*EXCERPT PROVIDED*:
◇ ◇ ◇ ◇ ◇ ◇ ◇
Package 'ojoutils'

Title: A Collection of Nifty Functions and Objects for OJO Analysts
Description: We find ourselves repeating the same simple tasks or running a series of R commands over and over again. No more!
Authors: Brancen Gregory [aut, cre], Andrew Bell [aut], Mason Counts [aut]
Maintainer: Brancen Gregory <[email protected]>
License: GPL (>= 3)
Version: 0.3.0
Built: 2026-05-30 09:15:43 UTC
Source: https://github.com/openjusticeok/ojoutils

Help Index


Count intervals over time periods

Description

Counts the number of active intervals for each time period (day, hour, etc.) given start and end dates. Useful for occupancy or population counts over time.

Usage

count_interval(
  data,
  start,
  end,
  period = "day",
  date_name = "date",
  count_name = "n",
  .by = character(),
  .fill = list(start = NULL, end = NULL),
  .inclusive = c(TRUE, TRUE)
)

Arguments

data

A data frame or Arrow table containing the interval data.

start

Character string. Name of the column containing interval start dates.

end

Character string. Name of the column containing interval end dates.

period

Character string. Time period for counting (e.g., "day", "hour", "week", "month", "quarter", "year"). Defaults to "day".

date_name

Character string. Name for the output date column. Defaults to "date".

count_name

Character string. Name for the output count column. Defaults to "n".

.by

Character vector. Column names to group by. Defaults to empty (no grouping).

.fill

Named list with "start" and "end" elements. Values to use when filling NA start/end dates. If NULL (default), uses min/max of data.

.inclusive

Logical vector of length 2. Whether start and end boundaries are inclusive. Defaults to c(TRUE, TRUE).

Value

A tibble with columns for date, count, and any grouping variables.

Examples

## Not run: 
# Basic usage
df <- data.frame(
  start = as.Date(c("2024-01-01", "2024-01-05")),
  end = as.Date(c("2024-01-03", "2024-01-06"))
)
count_interval(df, start = "start", end = "end", period = "day")

# With grouping
df <- data.frame(
  start = as.Date(c("2024-01-01", "2024-01-02")),
  end = as.Date(c("2024-01-03", "2024-01-04")),
  ward = c("A", "B")
)
count_interval(df, start = "start", end = "end", period = "day", .by = "ward")

## End(Not run)

Describe Change

Description

Generate descriptive statements about changes between two values.
◇ ◇ ◇ ◇ ◇ ◇ ◇
*PROBLEM SET*:
a) Answer these questions from the ojoutils help page:
(i) Under what license is the package released?
(ii) What is the default value of the period argument of count_interval?
(iii) What does count_interval return?
b) Say whether each statement agrees with the ojoutils help page. Support each answer with the deciding words from the page.
(i) Mason Counts is the package maintainer.
(ii) The data argument of count_interval can be an Arrow table.
(iii) By default, count_interval treats only the start boundary as inclusive.

*PROVIDED MATERIAL*:
◇ ◇ ◇ ◇ ◇ ◇ ◇
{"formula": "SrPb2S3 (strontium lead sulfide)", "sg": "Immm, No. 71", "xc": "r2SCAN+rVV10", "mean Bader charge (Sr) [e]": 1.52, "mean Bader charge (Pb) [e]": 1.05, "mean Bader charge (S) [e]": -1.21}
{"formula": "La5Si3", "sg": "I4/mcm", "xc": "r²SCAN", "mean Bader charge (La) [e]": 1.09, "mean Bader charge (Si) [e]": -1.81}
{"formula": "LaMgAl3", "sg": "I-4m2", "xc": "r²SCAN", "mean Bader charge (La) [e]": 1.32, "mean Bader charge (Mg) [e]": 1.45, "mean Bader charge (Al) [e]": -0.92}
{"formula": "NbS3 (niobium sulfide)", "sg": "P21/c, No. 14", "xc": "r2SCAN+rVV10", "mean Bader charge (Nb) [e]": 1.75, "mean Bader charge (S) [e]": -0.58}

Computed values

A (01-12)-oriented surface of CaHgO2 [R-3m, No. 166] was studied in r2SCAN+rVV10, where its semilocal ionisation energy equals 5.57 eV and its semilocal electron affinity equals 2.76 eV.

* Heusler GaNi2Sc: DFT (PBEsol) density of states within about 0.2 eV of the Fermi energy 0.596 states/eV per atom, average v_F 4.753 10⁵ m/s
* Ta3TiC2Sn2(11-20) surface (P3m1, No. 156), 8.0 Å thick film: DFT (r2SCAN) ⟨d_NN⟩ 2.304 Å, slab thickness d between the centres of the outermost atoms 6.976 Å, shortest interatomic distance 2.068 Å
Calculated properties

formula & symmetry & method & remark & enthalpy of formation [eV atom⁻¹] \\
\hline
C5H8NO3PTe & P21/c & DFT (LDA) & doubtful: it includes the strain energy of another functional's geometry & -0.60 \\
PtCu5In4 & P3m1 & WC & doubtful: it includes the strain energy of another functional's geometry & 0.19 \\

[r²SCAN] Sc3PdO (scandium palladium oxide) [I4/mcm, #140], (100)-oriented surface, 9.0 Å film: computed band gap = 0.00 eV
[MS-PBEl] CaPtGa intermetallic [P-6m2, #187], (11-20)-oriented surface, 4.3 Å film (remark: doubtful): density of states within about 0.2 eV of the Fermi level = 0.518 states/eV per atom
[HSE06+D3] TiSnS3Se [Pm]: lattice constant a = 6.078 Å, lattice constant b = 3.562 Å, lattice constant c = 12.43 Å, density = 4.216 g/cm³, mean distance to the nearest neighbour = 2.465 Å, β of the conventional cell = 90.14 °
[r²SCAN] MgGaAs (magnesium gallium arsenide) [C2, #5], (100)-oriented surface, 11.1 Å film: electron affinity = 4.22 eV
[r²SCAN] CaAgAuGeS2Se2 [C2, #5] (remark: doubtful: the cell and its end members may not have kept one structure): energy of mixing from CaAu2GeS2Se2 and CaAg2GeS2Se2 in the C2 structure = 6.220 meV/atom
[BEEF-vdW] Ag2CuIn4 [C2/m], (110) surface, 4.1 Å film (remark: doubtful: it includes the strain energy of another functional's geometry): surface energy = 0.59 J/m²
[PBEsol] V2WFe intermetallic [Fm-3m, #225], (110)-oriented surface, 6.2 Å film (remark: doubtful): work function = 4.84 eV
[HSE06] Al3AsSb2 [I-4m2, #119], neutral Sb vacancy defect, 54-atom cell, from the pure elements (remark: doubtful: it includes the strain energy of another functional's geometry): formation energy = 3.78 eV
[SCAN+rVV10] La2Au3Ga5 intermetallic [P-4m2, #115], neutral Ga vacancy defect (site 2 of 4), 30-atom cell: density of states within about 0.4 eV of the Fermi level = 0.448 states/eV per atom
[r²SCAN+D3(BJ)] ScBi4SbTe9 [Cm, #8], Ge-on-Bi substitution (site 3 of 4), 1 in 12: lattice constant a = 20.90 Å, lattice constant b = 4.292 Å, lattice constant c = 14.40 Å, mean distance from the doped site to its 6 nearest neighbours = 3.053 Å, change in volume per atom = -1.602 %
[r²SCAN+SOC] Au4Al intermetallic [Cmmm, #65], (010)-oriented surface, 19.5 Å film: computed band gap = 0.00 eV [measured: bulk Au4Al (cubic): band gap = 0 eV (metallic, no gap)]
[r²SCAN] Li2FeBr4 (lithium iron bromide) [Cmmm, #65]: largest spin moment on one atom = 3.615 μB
◇ ◇ ◇ ◇ ◇ ◇ ◇
*PER-TASK OUTPUTS*:
a)
(i) GPL (>= 3).
(ii) "day".
(iii) A tibble with columns for date, count, and any grouping variables.

b)
(i) No: "Maintainer: Brancen Gregory"
(ii) Yes: "A data frame or Arrow table containing the interval data."
(iii) No: "Whether start and end boundaries are inclusive. Defaults to c(TRUE, TRUE)."